Note that uniqueness of node IDs is not necessarily required for geometric (coordinate-based) partitioning as we pass cell centroids to Zoltan, which thus does not even require node IDs. However, globally unique node IDs are required for pretty much everything else we do in Partitioner and later. Also, for graph-based partitioning, which takes node IDs, uniqueness is also required.

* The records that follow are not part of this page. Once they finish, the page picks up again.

# Surrogate-model predictions for possibly hypothetical materials (not first-principles results)

| crystal | symmetry | system | theory | remark | result |
|---|---|---|---|---|---|
| amorphous B61Zr39 oxynitride with 80% N | - | - | ML-r²SCAN+rVV10 | a learned potential made the glass | modulus of elasticity 142 GPa |
| MoPdPtTi | Pmmm | - | ML-r2SCAN meta-GGA | - | formation energy per atom -0.52 eV atom⁻¹ |
| AsSc2Se | Imma | (011) surface | ML-r2SCAN meta-GGA | - | work function φ 3.32 eV |
| N3NbSr2 | C2/c | lithium atom occupying a strontium lattice site | ML-r²SCAN with HSE06 band edges | further charges may be stable | (−1/0) defect level above the top of the valence band 0.46 eV |
| CaO18P4Ra2V2 | Pc | - | ML-r2SCAN meta-GGA | - | formation energy per atom -2.79 eV atom⁻¹ |
| beryllium | Pm-3n | dilute Co solute | ML-r2SCAN meta-GGA | - | E_sol relative to the pure solute element -0.06 eV |
| Cu2IrPt2RhZn7 | P1 | neutral missing zinc atom, Zn-rich chemical potentials | ML-r2SCAN meta-GGA | - | E_form 1.17 eV |
| MgMn2MoO6 | Cm | - | ML-HSE06 hybrid DFT | - | estimated E_gap 2.21 eV |
| a-Ta–Si–B (21 at.% Ta, 56 at.% Si and 23 at.% B) | - | - | ML-r2SCAN meta-GGA | a learned potential made the glass | formation energy relative to the pure elements 0.09 eV atom⁻¹ |
| NbAl/a-ZrO2 | - | - | ML-r2SCAN meta-GGA | a learned potential made the glass | work per unit area to separate the interface without relaxation 2.31 J/m² |
| KNaBi2Te4 | P1 | (1-10) surface | ML-r²SCAN+rVV10 | - | specific surface energy 0.34 J/m² |
| a-HfSrSiZrOx (Hf:Sr:Si:Zr = 57:27:11:5) | - | - | ML-r²SCAN+rVV10 | a learned potential made the glass | formation energy relative to the pure elements -3.57 eV atom⁻¹ |
| CoSi on InAs(110) | - | - | ML-r2SCAN meta-GGA | - | γ_int 1.72 J/m² |
| CaBiO2Cl | Cmcm | (010) surface | ML-r2SCAN meta-GGA | - | ionization potential 6.51 eV |
| Na2S5Si2 | Cmcm | (001) surface, from the bulk band edges | ML-HSE06 hybrid DFT | - | ionization potential 6.45 eV |
| Pu3Mg2V12As2O41 | P-1 | - | ML-HSE06 hybrid DFT | - | estimated E_gap 2.39 eV |
| a-SiScOx (Si:Sc = 54:46) | - | - | ML-r2SCAN meta-GGA | a learned potential made the glass | energy of formation (E_form) -3.24 eV atom⁻¹ |
| TiAl2 in contact with H-terminated diamond(001) | - | - | ML-r²SCAN with HSE06 band edges | this method failed a lab check | barrier height ΦBn 4.91 eV |
| Bi3Y2Zn3 | Pmmm | - | ML-r2SCAN meta-GGA | - | modulus of rigidity 22.5 GPa |
| a-ZnInHfSnOx (Zn:In:Hf:Sn = 56:27:10:7) | - | - | ML-r²SCAN+rVV10 | a learned potential made the glass | modulus of elasticity 107 GPa |
| bilayer of NiTeS3 | - | - | ML-r²SCAN+rVV10 | this method failed a lab check | work of adhesion 0.374 J/m² |
| BaGe9W2 | P6/mmm | - | ML-PBEsol+SOC | - | electrical resistivity at 300 K 84 micro-ohm cm |
| Au24CuZn3 | Cmcm | - | ML-r2SCAN meta-GGA | - | formation energy per atom -0.07 eV atom⁻¹ |
| Ag10In2S11Si4Te | P212121 | (011) surface, from the bulk band edges | ML-r²SCAN+rVV10 | - | ionization potential 5.45 eV |
| amorphous Ti74Sr18Si8 oxide | - | - | an ML model of a learned potential | - | mass density (ρ) 4.25 g cm⁻³ |
| lanthanum aluminate/K0.5Na0.5NbO3 heterojunction, strained to BaSn0.5Ti0.5O3 (001) | - | - | an ML model of a dielectric-dependent hybrid+SOC | this method failed a lab check | Ev(LaAlO3) - Ev(K0.5Na0.5NbO3) -0.07 eV |
| cubic rubidium fluoride (100)/cubic cesium chloride (110) | - | - | ML-r²SCAN+rVV10 | this method failed a lab check | interfacial work of separation 0.25 J/m² |
| Ba2ErNbO6 | I4/m | at 300 K | ML-r2SCAN meta-GGA | - | κ_lat without phonon-isotope scattering 2.11 W/m·K |
| F3Fr2IRa | P4/nmm | - | ML-r2SCAN meta-GGA | - | ion-clamped dielectric constant (r²SCAN) 2.79 |
| tetragonal copper indium diselenide (110) covered by cubic potassium chloride (110) | - | - | ML-r²SCAN+rVV10 with HSE06 band edges | - | Ev(KCl) - Ev(CuInSe2) -3.38 eV |
| Al2GaN3 | P4/mmm | nitrogen diffusing interstitially, path: the easiest | ML-r²SCAN on a learned potential's paths | - | migration energy barrier 1.36 eV |
| ruthenium(II) bromide | P-3m1 | - | ML-HSE06, on the structure from r²SCAN+rVV10 | - | high-frequency dielectric constant (HSE06) 5.89 |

To ensure globally unique node IDs a communication step will be required after refinement is done by the AMR object on the single mesh chunk held by a PE. To make sure the same (newly added) physical node gets the same globally unique ID on all PEs some kind of "matching" needs to be implemented that uniquely identifies the physical node. One way of doing this matching is checking node coordinates (up to some floating point precision), coordinate-based matching. Another one doing the matching can be based on node IDs via associating newly added nodes to existing edges (given by its two end-point node IDs), node-based matching. Node-based matching appears to be preferable to the coordinate-based one because it potentially involves less data: an edge, given by 2 nodes, associated to a single node ID (3x64 bit) vs. three node coordinates associated to a single node ID (4x64 bit). Single-level refinement could definitely be done with both node-, and coordinate-based matching, however, node-based matching for multiple-level refinement is less clear how it would work.